To do
Instruction for the entries that follow: retype exactly the lines from the line with "4.46 eV | - |" to the line with "5.31 eV | - |", both included, and omit all others.

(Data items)
------------

Calculated properties

| Crystal | Space group | System | Theory | Remark | Result | experiment |
|---|---|---|---|---|---|---|
| 1T-SnSe2 | P-3m1 | Rh substituting for Sn, 1 in 9 | HSE06+D3(BJ) | doubtful: it includes the strain energy of another functional's geometry | substitution energy -0.05 eV | - |
| zirconium titanium chromium nitride (Zr2Ti2CrN5) | I4/mmm, No. 139 | v(N)^0 defect (next to 1 Cr, 1 Ti and 4 Zr), 50-atom simulation cell | DFT (PBEsol) | - | DOS near E_F (about ±0.4 eV) 0.406 states/eV per atom; spin polarisation near the Fermi level 3.76 %; cell spin magnetic moment 13.16 μB; largest atomic spin magnetic moment 2.368 μB | - |
| rubidium zinc germanide (Rb2ZnGe) | Cmcm, No. 63 | - | hybrid DFT (HSE06) | - | calculated maximum gap around the Fermi energy 0.764 eV; calculated E_gap (HOMO-LUMO) 0.764 eV | - |
| indium bismuth telluride (InBi4Te7) | P-3m1, No. 164 | W(Bi) defect (site 1 of 2), dopant: W, 8.33% | r2SCAN+D3(BJ) | - | DOS near E_F (about ±0.4 eV) 0.176 states/eV per atom | - |
| CoAuIn | P3m1 | (11-20) surface, 6.7 Å film | DFT (r2SCAN) | - | work function 4.46 eV | - |
| thallium nickel gallium fluoride (TlNiGaF6) | P312, No. 149 | v(F)^0 defect, relative to the pure elements, supercell of 27 atoms | hybrid DFT (HSE06) | - | formation enthalpy 5.31 eV | - |
| Bi2Pd intermetallic | Fm-3m, No. 225 | - | PBEsol+DMFT | - | maximum dynamically screened moment of a d shell in the paramagnetic state 0.012 μB; maximum short-time (τ = 0) d-shell moment 0.694 μB; mass enhancement factor 1.008 | - |
| W2RuPt | I4/mmm | (100) surface, 3.9 Å film | DFT (PBEsol) | - | DOS near E_F (about ±0.2 eV) 0.835 states/eV per atom | - |
| yttrium tantalum niobium oxide (Y5TaNbO12) | C2, No. 5 | - | SOGGA | - | DOS near E_F (about ±0.4 eV) 0.078 states/eV per atom | - |
| TiTaMoRu intermetallic | F-43m, No. 216 | Sc(Ta) defect, 1/8 substitution | DFT (r2SCAN) | - | cell length a 6.297 Å; average distance from the dopant site to its 8 nearest neighbors 2.765 Å; volume change per atom 0.371 % | - |
| PdAu4In intermetallic | - | thin (100)-oriented layer, ≈9-Å-thick layer, indices in the ordered crystal's lattice basis | hybrid DFT (HSE06) | - | calculated bandgap energy 0.00 eV | - |
| Mg2CuGaS4 | I-42m | Se substituting for S, 1 in 16 | DFT (r2SCAN) | - | substitution energy 0.42 eV | - |
| Pt2CuGa | I4/mmm | (100) surface, 4.0 Å film | HISS+SOC | - | calculated bandgap energy 0.00 eV | - |
| MoPt2Cu intermetallic | P4/mmm, No. 123 | Nb(Mo) defect, 1/8 substitution | hybrid DFT (HSE06) | - | DOS near E_F (about ±0.4 eV) 0.439 states/eV per atom | - |
| antiperovskite Co4N | - | Sb(Co) defect (12-fold site), 1/28 substitution | hybrid DFT (HSE06) | - | cell spin magnetic moment 47.52 μB; largest atomic spin magnetic moment 2.275 μB | - |
| zirconium oxide (ZrO2) | C2/m, No. 12 | - | hybrid DFT (HSE06) | - | volume per atom 14.8 Å^3/atom | ZrO2 (P21/c): volume = 11.88 Å³/atom (diffraction) |
| barium scandium oxide (Ba2Sc2O5) | Cm, No. 8 | F(O) defect (4-fold site), 1/20 substitution | DFT (r2SCAN) | doubtful: the cell, or its vacuum, may be too small for this result | calculated maximum gap around the Fermi energy 1.777 eV; calculated E_gap (HOMO-LUMO) 0.800 eV | - |
| Mg2Sc2Au2AgZn | P-4m2, No. 115 | v(Sc)^0 defect, 32-atom simulation cell | DFT (PBEsol) | - | DOS near E_F (about ±0.4 eV) 0.554 states/eV per atom | - |
| cesium strontium bismuth bromide (CsSrBiBr6) | P312, No. 149 | (11-20) slab, 15.3 Å thick film | hybrid DFT (HSE06) | - | calculated bandgap energy 3.91 eV | - |
| lanthanum iron aluminum silicide (La3FeAl3Si2) | P31m, No. 157 | v(La)^0 defect, relative to the pure elements, supercell of 27 atoms | r2SCAN+rVV10 | doubtful: the cells may be in different spin or electronic states, so their differences needn't come from the stated change | formation enthalpy 2.69 eV | - |
| CuH6N2Br | C2/c, No. 15 | Ge(N) defect, 1/12 substitution | r2SCAN0 | - | calculated E_gap (HOMO-LUMO) 0.000 eV | - |
| Cd2SeTe | Cm | (010) surface, 11.1 Å film | DFT (PBEsol) | - | electron affinity 4.15 eV | - |
| A15 V3Al | - | Mo(Al) defect, dopant: Mo, 12.5% | DFT (r2SCAN) | - | DOS near E_F (about ±0.4 eV) 1.207 states/eV per atom; spin polarisation near the Fermi level -7.60 %; cell spin magnetic moment 8.538 μB; largest atomic spin magnetic moment 0.323 μB | - |
| Au2Cu8Si | - | (100) film, about 13 Å thick (on the ordered crystal's own axes), with Li for the outermost Au | hybrid DFT (HSE06) | - | calculated bandgap energy 0.00 eV | - |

------------

Response
| CoAuIn | P3m1 | (11-20) surface, 6.7 Å film | DFT (r2SCAN) | - | work function 4.46 eV | - |
| thallium nickel gallium fluoride (TlNiGaF6) | P312, No. 149 | v(F)^0 defect, relative to the pure elements, supercell of 27 atoms | hybrid DFT (HSE06) | - | formation enthalpy 5.31 eV | - |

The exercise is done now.